─── SELECTED PASSAGE ───
Evaluation#

Synonyms: Assessment, Testing, Measurement.

In brief#

AI measurement is any activity that estimates attributes as measures— of an AI system or some of its components, abstractly or in particular contexts of operation. These attributes, if well estimated, can be used to explain and predict the behaviour of the system. This can stem from an engineering perspective, trying to understand whether a particular AI system meets the specifications or the intention of their designers, known respectively as verification and validation. Under this perspective, AI measurement is close to computer systems testing (hardware and/or software) and other evaluation procedures in engineering. However, in AI there is an extremely complex adaptive behaviour, and in many cases, with a lack of a written and operational specification. What the systems has to do depends on some constraints and utility functions that have to be optimised, is specified by example (from which the system has to learn a model) or ultimately depends on feedback from the user or the environment (e.g., in the form of rewards).

More in detail#

AI measurement has been taken place since the early days of AI and has framed the discipline very significantly. Actually, one of the foundational ideas behind AI is the famous imitation game [2], which —somewhat misleadingly— is usually referred to as the Turing test. However, this initial emphasis on evaluation, albeit mostly philosophical, did not develop into technical AI evaluation as an established subfield in AI, in the same way the early Reliability and Robustness problems in software engineering led to the important areas of software validation, verification and testing, today using both theoretical and experimental approaches [5, 3]. Still, there are some recent surveys and books covering the problem of AI evaluation, and giving comprehensive or partial views of AI measurement, such as [4, 5, 6, 7, 8, 9, 10, 11, 12, 13, 14].

The tradition in AI measurement turns around the concept of ‘task-oriented evaluation’. For instance, given a scheduling problem, a board game or a classification problem, systems are evaluated according to some metric of task performance. To standardise the comparisons among systems, there are datasets and benchmarks that are used for evaluating these systems, so that evaluation data is not cherry-picked by the AI designers. We find a myriad of examples of the latter in PapersWithCode1 (PwC), an open-source, community-centric platform which offers researchers access to hundreds of benchmarks and thousands of results from associated papers, with an emphasis on machine learning. PwC collects information about the performance of different AI systems during a given period, typically ranging from the introduction of the benchmark to the present day. Figure 22 shows an example of the evolution of results for ImageNet[15].
───
→ **WHAT YOU WILL DO**
According to the text on AI evaluation, around what concept does the tradition in AI measurement turn?
─── DATA ───
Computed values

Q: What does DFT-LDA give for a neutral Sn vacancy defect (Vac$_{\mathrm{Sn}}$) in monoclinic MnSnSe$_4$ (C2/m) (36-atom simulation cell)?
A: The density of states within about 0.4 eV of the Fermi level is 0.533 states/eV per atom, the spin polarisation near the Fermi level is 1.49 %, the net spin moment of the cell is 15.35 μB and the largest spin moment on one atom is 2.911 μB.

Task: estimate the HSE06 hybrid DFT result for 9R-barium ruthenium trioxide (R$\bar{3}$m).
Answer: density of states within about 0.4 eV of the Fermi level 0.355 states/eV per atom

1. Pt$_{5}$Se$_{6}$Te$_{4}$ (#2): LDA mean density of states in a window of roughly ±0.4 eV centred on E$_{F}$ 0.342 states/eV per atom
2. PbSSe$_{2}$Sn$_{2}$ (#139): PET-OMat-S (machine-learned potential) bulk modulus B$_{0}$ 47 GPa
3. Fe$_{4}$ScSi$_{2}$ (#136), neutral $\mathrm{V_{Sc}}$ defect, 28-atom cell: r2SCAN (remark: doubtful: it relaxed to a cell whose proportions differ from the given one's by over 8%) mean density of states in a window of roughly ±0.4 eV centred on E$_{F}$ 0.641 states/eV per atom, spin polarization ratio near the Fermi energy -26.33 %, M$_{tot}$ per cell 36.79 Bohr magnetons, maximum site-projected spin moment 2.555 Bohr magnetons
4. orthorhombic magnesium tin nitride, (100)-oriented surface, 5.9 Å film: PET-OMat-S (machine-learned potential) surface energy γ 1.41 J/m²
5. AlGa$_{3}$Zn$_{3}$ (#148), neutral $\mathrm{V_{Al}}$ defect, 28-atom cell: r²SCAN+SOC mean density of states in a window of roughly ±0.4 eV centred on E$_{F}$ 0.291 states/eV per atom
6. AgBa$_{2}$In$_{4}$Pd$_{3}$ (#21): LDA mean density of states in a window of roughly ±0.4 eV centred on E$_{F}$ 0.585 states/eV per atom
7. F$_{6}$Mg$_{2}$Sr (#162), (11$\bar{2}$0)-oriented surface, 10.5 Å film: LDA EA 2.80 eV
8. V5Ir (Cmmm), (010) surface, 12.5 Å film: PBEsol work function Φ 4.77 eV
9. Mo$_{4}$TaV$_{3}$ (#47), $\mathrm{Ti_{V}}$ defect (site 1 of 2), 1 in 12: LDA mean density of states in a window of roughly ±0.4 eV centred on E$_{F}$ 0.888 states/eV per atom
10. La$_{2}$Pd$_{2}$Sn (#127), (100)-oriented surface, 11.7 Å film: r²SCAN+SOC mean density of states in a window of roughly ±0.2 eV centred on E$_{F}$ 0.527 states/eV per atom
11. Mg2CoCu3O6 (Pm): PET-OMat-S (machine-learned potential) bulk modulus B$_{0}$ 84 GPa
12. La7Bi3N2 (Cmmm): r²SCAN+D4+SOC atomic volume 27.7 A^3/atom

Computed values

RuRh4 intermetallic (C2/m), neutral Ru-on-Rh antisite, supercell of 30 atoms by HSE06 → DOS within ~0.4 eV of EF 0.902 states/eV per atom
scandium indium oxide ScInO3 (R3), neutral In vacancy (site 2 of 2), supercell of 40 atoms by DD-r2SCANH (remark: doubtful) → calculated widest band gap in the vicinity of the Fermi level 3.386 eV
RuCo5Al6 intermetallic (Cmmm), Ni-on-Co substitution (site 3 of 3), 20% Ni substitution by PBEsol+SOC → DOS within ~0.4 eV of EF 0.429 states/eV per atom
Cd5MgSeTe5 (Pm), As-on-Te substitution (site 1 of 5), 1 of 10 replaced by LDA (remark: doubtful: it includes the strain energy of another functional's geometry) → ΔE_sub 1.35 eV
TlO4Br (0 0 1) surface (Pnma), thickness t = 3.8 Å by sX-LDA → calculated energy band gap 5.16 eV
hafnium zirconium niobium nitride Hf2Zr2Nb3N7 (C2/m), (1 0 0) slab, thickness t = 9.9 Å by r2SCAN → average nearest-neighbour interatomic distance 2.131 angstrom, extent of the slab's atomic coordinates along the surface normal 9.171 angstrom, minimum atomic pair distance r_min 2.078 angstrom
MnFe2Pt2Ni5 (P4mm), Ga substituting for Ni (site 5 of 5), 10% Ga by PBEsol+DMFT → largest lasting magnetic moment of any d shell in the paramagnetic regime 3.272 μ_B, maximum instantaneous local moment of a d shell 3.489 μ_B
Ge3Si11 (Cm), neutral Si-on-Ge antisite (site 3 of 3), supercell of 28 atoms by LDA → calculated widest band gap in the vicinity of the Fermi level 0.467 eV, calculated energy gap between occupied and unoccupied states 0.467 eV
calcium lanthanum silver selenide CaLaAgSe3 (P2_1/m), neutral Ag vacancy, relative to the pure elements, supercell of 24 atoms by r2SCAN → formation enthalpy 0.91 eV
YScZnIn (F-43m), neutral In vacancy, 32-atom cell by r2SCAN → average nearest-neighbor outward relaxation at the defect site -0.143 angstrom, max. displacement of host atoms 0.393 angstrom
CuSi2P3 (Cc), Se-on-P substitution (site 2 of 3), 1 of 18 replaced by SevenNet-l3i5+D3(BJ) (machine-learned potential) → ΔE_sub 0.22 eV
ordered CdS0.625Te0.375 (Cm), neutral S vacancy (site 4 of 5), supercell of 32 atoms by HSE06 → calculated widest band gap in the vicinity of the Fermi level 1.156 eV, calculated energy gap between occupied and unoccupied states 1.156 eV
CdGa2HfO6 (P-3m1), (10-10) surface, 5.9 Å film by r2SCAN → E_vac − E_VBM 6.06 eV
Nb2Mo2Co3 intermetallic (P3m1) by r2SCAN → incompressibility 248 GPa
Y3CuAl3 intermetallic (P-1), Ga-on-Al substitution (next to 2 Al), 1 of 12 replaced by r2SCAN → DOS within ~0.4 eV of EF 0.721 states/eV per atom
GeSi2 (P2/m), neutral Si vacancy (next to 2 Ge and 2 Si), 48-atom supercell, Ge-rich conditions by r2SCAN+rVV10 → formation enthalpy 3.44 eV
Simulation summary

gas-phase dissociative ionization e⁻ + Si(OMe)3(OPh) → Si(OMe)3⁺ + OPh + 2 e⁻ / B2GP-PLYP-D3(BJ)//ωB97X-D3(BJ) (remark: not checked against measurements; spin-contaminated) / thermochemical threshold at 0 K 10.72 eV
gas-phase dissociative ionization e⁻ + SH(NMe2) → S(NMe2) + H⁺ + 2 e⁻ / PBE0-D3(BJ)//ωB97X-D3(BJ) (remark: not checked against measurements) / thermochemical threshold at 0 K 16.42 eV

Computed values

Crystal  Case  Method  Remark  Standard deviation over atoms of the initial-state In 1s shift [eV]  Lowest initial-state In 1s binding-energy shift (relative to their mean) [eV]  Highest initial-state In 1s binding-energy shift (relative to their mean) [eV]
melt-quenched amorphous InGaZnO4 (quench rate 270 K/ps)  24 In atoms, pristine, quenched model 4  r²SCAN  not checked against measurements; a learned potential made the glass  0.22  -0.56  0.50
───
→ **RESPONSE TO THIS EXERCISE**
The concept of "task-oriented evaluation".